Historians have it that Dara Shikoh, the eldest son of Mughal Emperor Shah Jehan and elder brother to Aurangzeb, was executed post trial for apostasy, near-abouts late August or early September of 1659 AD. This year would be the 350th anniversary and an event to remember.

A great irony cannot be missed in that we are also discussing Shri Jaswant Singh’s new book on Mohammed Ali Jinnah, which portrays him (MA Jinnah) in kindly light, full of reasonableness.

I personally am not against exploring past “villains” and “heroes” as long as our exploration is truthful and is not forgetful of contexts; for contexts are what create villains and heroes in every age.

So what spurred me on to read Dara Shikoh? An article written by Shri Ashok Malik at The Pioneer.

I had already read briefly about Dara Shikoh and knew of his death at his brother’s hands. I had also read that he viewed Hindus more kindly than the rest of his tribe. I knew of his acts of translations of Hindu texts into Persian.

I have turned a skeptic since those early days. So when I read Shri Ashok Malik’s article and heard him wail over Dara’s and in turn Hindusthan’s loss to Aurangzeb’s zeal and this country’s dark fate because of that loss, I could not help but think more of the truth and the context. I was lucky to find two articles apart from Shri Malik’s (one of them a play that dramatizes Dara Shikoh’s trial) and the other a biographical sketch by Shri Yoginder Sikand.

Unfortunately, even Dara Shikoh fails to impress. He was of course an intelligent man who acutely sensed the Achilles heal of his soon-to-be Mughal Empire in the face of growing Hindu alienation; this seems to have propelled him to do more and to find more of the things that he thought were in common between Sanatana Dharma and Islam.

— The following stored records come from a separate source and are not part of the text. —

Calculated properties

monoclinic P4Ru by G0W0 from r2SCAN, with spin-orbit coupling where it matters, averaged at 300 K, over all directions -> average hole effective mass (G0W0) 0.75 m₀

First-principles data

According to transition-state theory on optB88-vdW//r2SCAN+rVV10, the reaction C4H11O2Si* + H* → C4H10 + H2O2Si* at a full inhibitor layer of butyltrihydroxysilane (bound by Si(nBu)(OH)3 + H* → SiC4H11O2* + H2O; 2.8 per nm²) on amorphous SiO2 surface bearing 4.1 OH groups per nm² (slab cell with a surface area of 1.45 nm²) (remark: r2SCAN+rVV10 missed its lab check on layers' densities and losses; a higher saddle may lie on the way; one patch of a glass that a learned potential made; the slab has a lower form; with estimated vibrations) has a lg(r_net / s⁻¹) per site, competing pathways excluded, T = 150 °C of -17.5, a lg(r_net / s⁻¹) per site, competing pathways excluded, T = 250 °C of -11.7, a lg(r_net / s⁻¹) per site, competing pathways excluded, T = 350 °C of -7.7 and a lg(r_net / s⁻¹) per site, competing pathways excluded, T = 450 °C of -4.9.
First-principles data

compound, space group, system, method, remark, result
hexagonal ZnTi4N3, "P6_3/mmc, hexagonal", "Bi-on-Ti substitution (6-fold site), 3.12% Bi doping", DFT-PBEsol, -, density of states N(E) averaged over approximately E_F ± 0.4 eV 0.474 states/eV per atom
tetragonal Y4Ge2N, "I4/mmm, tetragonal", "Sn-on-Ge substitution, 1 out of 10", DFT (LDA), -, density of states N(E) averaged over approximately E_F ± 0.4 eV 0.619 states/eV per atom
C15 Cr2Nb, -, "Ga-on-Nb substitution, 1 out of 8", DFT-PBEsol, -, density of states N(E) averaged over approximately E_F ± 0.4 eV 0.902 states/eV per atom
monoclinic Au2Pd6Zr, "C2/m, monoclinic", -, DFT-HSE06, -, density of states N(E) averaged over approximately E_F ± 0.4 eV 0.312 states/eV per atom
monoclinic Sn2Au3Yb2, "C2/m, monoclinic", "neutral Yb-site vacancy (next to 7 Au, 6 Sn and 1 Yb), supercell of 42 atoms", DFT-r2SCAN, "doubtful: the average over energy may be far from the value at the Fermi level itself, and can even change the other way", density of states N(E) averaged over approximately E_F ± 0.4 eV 3.718 states/eV per atom
trigonal Al3Cu2, "P-3m1, trigonal", -, BEEF-vdW, -, density of states N(E) averaged over approximately E_F ± 0.4 eV 0.290 states/eV per atom
cubic InNi3, "Pm-3m, cubic", -, DFT-PBEsol, -, density of states N(E) averaged over approximately E_F ± 0.4 eV 1.135 states/eV per atom; degree of spin polarisation around E_F -29.89 %; largest atomic spin magnetic moment 0.255 μ_B
tetragonal InPdCa2, "P4/mmm, tetragonal", "neutral Ca-site vacancy, supercell of 32 atoms", DFT-HSE06, -, density of states N(E) averaged over approximately E_F ± 0.4 eV 0.386 states/eV per atom
Ti5NbCN5, P3m1, "neutral C-on-N antisite (site 5 of 5), 48-atom cell", DFT-PBEsol, -, density of states N(E) averaged over approximately E_F ± 0.4 eV 0.352 states/eV per atom
Y3AsTe2, P-3m1, "La substituting for Y (next to 3 As and 3 Te), 1 in 12", DFT (LDA), -, density of states N(E) averaged over approximately E_F ± 0.4 eV 0.514 states/eV per atom
monoclinic CuPdHf6, "C2/m, monoclinic", -, DFT-PBEsol, -, density of states N(E) averaged over approximately E_F ± 0.4 eV 0.840 states/eV per atom
tetragonal Ru3CoSc4C8, "I-42m, tetragonal", -, DFT-PBEsol, -, density of states N(E) averaged over approximately E_F ± 0.4 eV 0.434 states/eV per atom; maximum zone-centre vibrational frequency of the computational cell 1216 1/cm; ΔH_mix relative to ScRuC2 (P4/nmm) and ScCoC2 (P4/nmm) 1.093 meV atom⁻¹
When orthorhombic TiGe3 (Cmcm, No. 63) is calculated with SOGGA, the density of states within about 0.2 eV of the Fermi level is 0.395 states/eV per atom.

We ran PBEsol on Sr2Pt4AgBi3 (P-4m2) and found that its density of states within about 0.2 eV of the Fermi level is 0.459 states/eV per atom.

We ran HSE06 on HfWV2Si4 (Pmm2) and found that its density of states within about 0.2 eV of the Fermi level is 0.411 states/eV per atom.

When tetragonal Ti2Cr (I4/mmm, No. 139) ((001) plane strained biaxially by +1.5%) is calculated with PBEsol, the density of states within about 0.2 eV of the Fermi level is 1.775 states/eV per atom, the mean Fermi velocity is 2.393 10⁵ m/s, the energy relative to the unstrained cell is 5.065 meV/atom and the mean in-plane stress, positive in tension is 3.449 GPa.

We ran LDA+SOC on rhombohedral Ni2SSe2 (R-3m, No. 166) (at 6 gigapascals) and found that its density of states within about 0.2 eV of the Fermi level is 0.584 states/eV per atom.

We ran PBEsol on AgFeRh4Al2 (P4/mmm) and found that its density of states within about 0.2 eV of the Fermi level is 0.497 states/eV per atom, its spin polarisation near the Fermi level is -1.54 %, its shear modulus (Hill average) is 77.88 GPa, its Young's modulus (Hill average) is 207.7 GPa, its elastic constant C11 is 329.4 GPa and its elastic constant C12 is 115.7 GPa.

When cubic Hf3Rh (Pm-3n, No. 223) is calculated with LDA, the density of states within about 0.2 eV of the Fermi level is 1.133 states/eV per atom.

When Re5In (Cmmm) is calculated with PBEsol, the density of states within about 0.2 eV of the Fermi level is 0.992 states/eV per atom, the shear modulus (Hill average) is 85.93 GPa, the Young's modulus (Hill average) is 235.2 GPa, the Poisson's ratio (Hill average) is 0.368, the longitudinal speed of sound in a polycrystal is 4.671 km/s and the transverse speed of sound in a polycrystal is 2.132 km/s.

We ran PBEsol on rhombohedral MnFe3Si4 (R3, No. 146) (+1.6% (0001) biaxial strain, out-of-plane dimension fixed) and found that its density of states within about 0.2 eV of the Fermi level is 0.811 states/eV per atom, its spin polarisation near the Fermi level is -22.17 % and its mean in-plane stress, positive in tension is 8.456 GPa.

When Mo2ReS4Se2 (Cm) (at 2 GPa) is calculated with LDA, the density of states within about 0.2 eV of the Fermi level is 0.551 states/eV per atom.

We ran optB86b-vdW on rhombohedral Bi3Se4 (R-3m, No. 166) and found that its density of states within about 0.2 eV of the Fermi level is 0.389 states/eV per atom.

When orthorhombic HfMo5 (Cmmm, No. 65) is calculated with PBEsol, the density of states within about 0.2 eV of the Fermi level is 0.464 states/eV per atom, the shear modulus (Hill average) is 105.5 GPa, the Young's modulus (Hill average) is 276.4 GPa, the Poisson's ratio (Hill average) is 0.310, the longitudinal speed of sound in a polycrystal is 5.798 km/s and the transverse speed of sound in a polycrystal is 3.043 km/s.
Formula  System  Theory  Remark  Height z (z = 0 at the top heavy atom of the adsorbate-free surface) [Å]
α-cristobalite SiO2 (101) with silanol number α_OH = 4.9 nm⁻² (single silanols)  Cl atom (bonded to Nb; Cl-Nb 2.36 Å; one of 4 alike) of intact adsorbed NbCl5, θ = 0.61 nm⁻²  r2SCAN+rVV10  -  2.0
hydroxylated monoclinic HfO2(-111), with 2.3 terminal OH and 2.3 bridging OH per nm²  F atom (in F5W; bonded to W, and to Hf of the surface; F-W 2.10 Å, F-surface Hf 2.13 Å; one of 2 alike) of the adsorbed product of the step O-H* + WF6 → O-WF5* + HF, coverage 0.76 per nm²  r2SCAN+rVV10  the product may have lower forms  0.3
{"compound": "Ba2Sr2Ni8V8O31F", "space_group": "P1", "method": "r2SCAN+U", "bulk modulus [GPa]": 98}
{"compound": "BaMg₅Ge₃", "space_group": "Pnma, orthorhombic", "method": "r²SCAN", "bulk modulus [GPa]": 50}
{"compound": "Rh₃In₅GaTe", "space_group": "Fmm2, orthorhombic", "method": "r²SCAN", "bulk modulus [GPa]": 104}
{"compound": "BiGaHf₂Ti₄O₁₆", "space_group": "P2/c, monoclinic", "method": "r2SCAN+rVV10", "bulk modulus [GPa]": 197}
{"compound": "InTe", "space_group": "Fm-3m", "method": "r2SCAN+rVV10", "bulk modulus [GPa]": 49, "experimental value": "bulk modulus 69.7 GPa (6-coordinate)"}
{"compound": "RbTi₂O₄", "space_group": "P1̄, triclinic", "method": "r²SCAN", "bulk modulus [GPa]": 88}
{"compound": "NbBC", "space_group": "Cmcm", "method": "r²SCAN", "bulk modulus [GPa]": 288}
{"compound": "Ti₅O₇", "space_group": "C2/m, monoclinic", "method": "r²SCAN", "bulk modulus [GPa]": 211}
{"compound": "Cu₃Au₄Al₇O₁₄", "space_group": "R3̄m, rhombohedral", "method": "r²SCAN", "bulk modulus [GPa]": 193}
{"compound": "TaNbSi", "space_group": "Pnma", "method": "r²SCAN", "bulk modulus [GPa]": 208}
{"compound": "Cu₄Be₃Sn", "space_group": "P4/nmm, tetragonal", "method": "r2SCAN+rVV10", "bulk modulus [GPa]": 100}
{"compound": "V₂Tc₂Si", "space_group": "I4/mmm, tetragonal", "method": "r²SCAN", "bulk modulus [GPa]": 254}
## ordered YGa0.5Al0.5As2 [Cm]
GGA-PBEsol results
mean first-shell distance ⟨R⟩ for the As site: 2.617 Å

With DFT-PBE, we obtain for Zn2SeTe (P3m1, No. 156) an atomic volume of 26.5 Å3/atom.
With MACE-MPA-0 (machine-learned potential), we obtain for Al2Co (I4/mmm, No. 139) an atomic volume of 12.6 Å3/atom.
Calculations on Hf6TaNbC8 (C2/m, No. 12) (-3% biaxial strain in the (001) plane) with DFT-r2SCAN yield an atomic volume of 11.6 Å3/atom.
With PET-OMAD-S (machine-learned potential), we obtain for YSc2InN4 (Cm, No. 8) (+0.5% uniaxial strain along [100]) an atomic volume of 12.3 Å3/atom.
With DFT-PBE, we obtain for SrMnNO2 (P4/mmm, No. 123) an atomic volume of 11.5 Å3/atom.
Calculations on CoSb6Te2 (P-62m, No. 189) (at 3 GPa) with MACE-MPA-0 (machine-learned potential) yield an atomic volume of 25.5 Å3/atom.
With DFT-PBEsol, we obtain for CdTe (P63/mmc) an atomic volume of 27.4 Å3/atom. Experimentally, CdTe (F-43m) has a volume of 34.01 Å³/atom (diffraction).
Calculations on BiNbSe4 (P2/m) (+3% biaxial strain in the (100) plane) with PBE+D3(BJ) yield an atomic volume of 25.8 Å3/atom.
Computed values

Crystal & Space group & Functional & Remark & Result \\
\hline
Mn$_{2}$NiO$_{6}$ & P$\bar{3}$1m & r2SCAN+U & - & Ni-projected mean phonon frequency 215 1/cm; Mn-projected mean phonon frequency 290 1/cm; O-projected mean phonon frequency 449 1/cm \\
Ag$_{2}$BaSiSeS$_{3}$ & P1 & r2SCAN meta-GGA & signs depend on the cell's orientation & piezoelectric coefficient d$_{21}$ -3.4 pC/N; piezoelectric coefficient d$_{22}$ 2.4 pC/N; piezoelectric coefficient d$_{23}$ 1.0 pC/N; piezoelectric coefficient d$_{24}$ -3.2 pC/N; piezoelectric coefficient d$_{25}$ -1.0 pC/N; piezoelectric coefficient d$_{26}$ -0.6 pC/N \\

MACE-MPA-0 (machine-learned potential) predicts that monoclinic Ni₃Cu₅ (space group Cm, monoclinic) (+2.25% equibiaxial strain in (001), other strain components zero) has a strain energy Es of 11.67 meV per atom and an average in-plane normal stress (+ tensile, − compressive) of 6.823 GPa.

Simulation summary

| compound | symmetry | case | method | remark | result | lab value |
|---|---|---|---|---|---|---|
| La<sub>3</sub>BiSe<sub>2</sub> (lanthanum bismuth selenide) | P-3m1 | (10-10)-oriented surface, 3.8 Å thick | hybrid DFT (HSE06) | doubtful | electron affinity 3.7 eV | - |
| RbAu<sub>3</sub>Se<sub>2</sub> (rubidium gold selenide) | P-3m1 | - | hybrid DFT (HSE06) | - | density 7.209 g/cm³; lattice constant c 5.674 Å; mean distance from Au to its 2 nearest neighbours 2.453 Å | a = 6.112, c = 5.224 Å (diffraction) |
| Ca-Ti-Ir-Ga compound CaTiIrGa | F-43m | - | DFT (r2SCAN) | - | volume 17 Å³/atom | - |
| La-Ir-Ni compound La<sub>2</sub>Ir<sub>2</sub>Ni | C2/m | silver at the iridium position (Ag<sub>Ir</sub>), site fraction 1/12 | r2SCAN+rVV10 | - | density of states within about 0.4 eV of the Fermi level 0.636 states/eV per atom | - |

First-principles data

* monoclinic YHOSe in P21/m, -4.5% (001) biaxial strain: HSE lowest zone-center optical phonon frequency (negative if imaginary) 90.77 cm-1
* rhombohedral NiRhF6 in R-3: r²SCAN lowest zone-center optical phonon frequency (negative if imaginary) 149.3 cm-1
* rhombohedral germanium diselenide in R-3m: r²SCAN+D3(BJ) (remark: doubtful: it relaxed to a cell whose proportions differ from the given one's by over 8%) lowest zone-center optical phonon frequency (negative if imaginary) 99.10 cm-1
* CoPtNi2 in P4/mmm: SevenNet-0 (machine-learned potential) lowest zone-center optical phonon frequency (negative if imaginary) 109.2 cm-1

indium-doped 4H-SiC (P6_3mc) containing 1.0×10²¹ cm⁻³ of substitutional In_C (2.08% of that sublattice) (neutral dopants periodically arranged on hexagonal sites (4 Si neighbors, symmetry 3m), undoped lattice constants from r2SCAN, SOC omitted) was studied in HSE06 on r2SCAN geometries (remark: not checked against measurements; another form is close in energy, and other methods may prefer it), where its computed mean energy of the majority-spin In p level in the gap (above the valence band edge) equals 1.36 eV, its computed bottom of the majority-spin In p level in the gap (above the valence band edge) equals 1.25 eV, its computed top of the majority-spin In p level in the gap (above the valence band edge) equals 1.47 eV, its occupied fraction of the majority-spin In p-derived defect level in the energy gap equals 100 % and its share on In of the majority-spin In p level in the gap equals 31 %.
[LAK] orthorhombic InYN2 [Cmmm]: calculated E_gap = 1.6 eV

{"formula": "CuInSn2O6", "sg": "R3", "case": "+2% uniaxial strain along [11-20], other dimensions held", "xc": "r2SCAN", "elastic strain energy [meV per atom]": 3.938, "axial stress under uniaxial loading (tensile positive) [GPa]": 5.470}
{"formula": "Ga2BAs2Sb", "sg": "P3m1, No. 156", "xc": "r2SCAN", "V/N [A^3/atom]": 21.4}
{"formula": "CoNi3", "sg": "Pmmn, No. 59", "xc": "PBEsol", "V/N [A^3/atom]": 10.4}
{"formula": "nickel trifluoride", "sg": "Pm-3m, No. 221", "case": "on the lattice of TiF3", "xc": "MACE-MPA-0 (machine-learned potential)", "remark": "doubtful: a control may not isolate what it is meant to, or may not be quite as described", "VRH shear modulus G [GPa]": 36.19, "isotropic Young's modulus in the Voigt–Reuss–Hill (VRH) scheme [GPa]": 85.71, "elastic stiffness constant C11 [GPa]": 115.8, "elastic stiffness constant C12 [GPa]": 9.91, "elastic stiffness constant C44 [GPa]": 27.93}
{"formula": "CsCl-type cobalt monosilicide", "xc": "HSEsol", "calculated band-gap energy [eV]": 0.00}
{"formula": "MgZn2Cl6", "sg": "C2/m, No. 12", "case": "-1.5% biaxial strain in the (001) plane", "xc": "r2SCAN+rVV10", "V/N [A^3/atom]": 21.0}
{"formula": "HgMgSeTe", "sg": "R3m", "xc": "PET-OMat-S (machine-learned potential)", "wavenumber of the lowest-lying optical phonon at the Brillouin zone centre (negative if imaginary) [1/cm]": 24.34}
{"formula": "NaNbS2", "sg": "P-6m2", "xc": "MGGAC", "calculated band-gap energy [eV]": 0.80}
{"formula": "Sc5Ag4Li", "sg": "P4/mmm, No. 123", "xc": "r2SCAN", "V/N [A^3/atom]": 20.1}
{"formula": "NbW3Se6Te2", "sg": "P-6m2, No. 187", "xc": "HSE06+D3(BJ)", "remark": "doubtful: it includes the strain energy of another functional's geometry", "formation energy per atom [eV per atom]": -0.54}
{"formula": "BaK2GeSSe3", "sg": "P1, No. 1", "xc": "LDA", "remark": "doubtful: it includes the strain energy of another functional's geometry", "formation energy per atom [eV per atom]": -1.18}
{"formula": "Zr4PSe5", "sg": "C2/m", "case": "+0.8% biaxial strain in the (001) plane", "xc": "PET-OMat-S (machine-learned potential)", "V/N [A^3/atom]": 23.6}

The Sufi cult seems to have best suited his temperament; much more so than the austere Islam that Aurangzeb preferred – but he (and I am being crass here) struck me as a 17th century Zakir Naik. A man who thinks he knows Sanatana Dharma and multitudes of other faiths and appreciates all of them but finally tries to bring them in line with Islam and it’s Koran, never forgetting the pre-eminent place that Prophet Mohammed commands.

Such unity of peoples and religions is no unity. Such unity is not even desirable. We might never know what really lay in Dara Shikoh’s mind but there is little or less in his ideas that would have stopped (in the event of his victory) a future Aurangzeb or a resurgent Islam from appearing fully fanged.

This is where Dara Shikoh fails – when within Islam, there is no way to win against it. Even if one wanted to.

Sirr ul-Akbar (‘The Great Secret’)

“And whereas I was impressed with a longing to behold the Gnostic doctrines of every sect and to hear their lofty expressions of monotheism and had cast my eyes upon many theological books and had been a follower thereof for many years, my passion for beholding the Unity [of God], which is a boundless ocean, increased every moment. […] Thereafter, I began to ponder as to why the discussion of monotheism is so conspicuous in India and why the Indian [Hindu] mystics and theologians of ancient India do not disavow the Unity of God, nor do they find any fault with the Unitarians.”

– Namaste


Palahalli S writes – The more one reads the Sufis the more one realizes that it’s either a battle against Islam while fighting to be within Islam or it’s a battle for Islam – a strategy well thought out and adopted, to create bridges with other otherwise utterly resistant religions only so that these others may come “this” side.

Dara Shikoh is said to have been under the the influence of a Qadiri Sufi tradition. One such Qadiri Mian Mir is said to have laid the foundation stone for the Golden Temple in Amritsar : The main Sikh Temple.

There was another Qadiri at this time, when Dara Shikoh was fighting for his life.

Sultan Bahu: He sided with Aurangzeb in his war against Dara.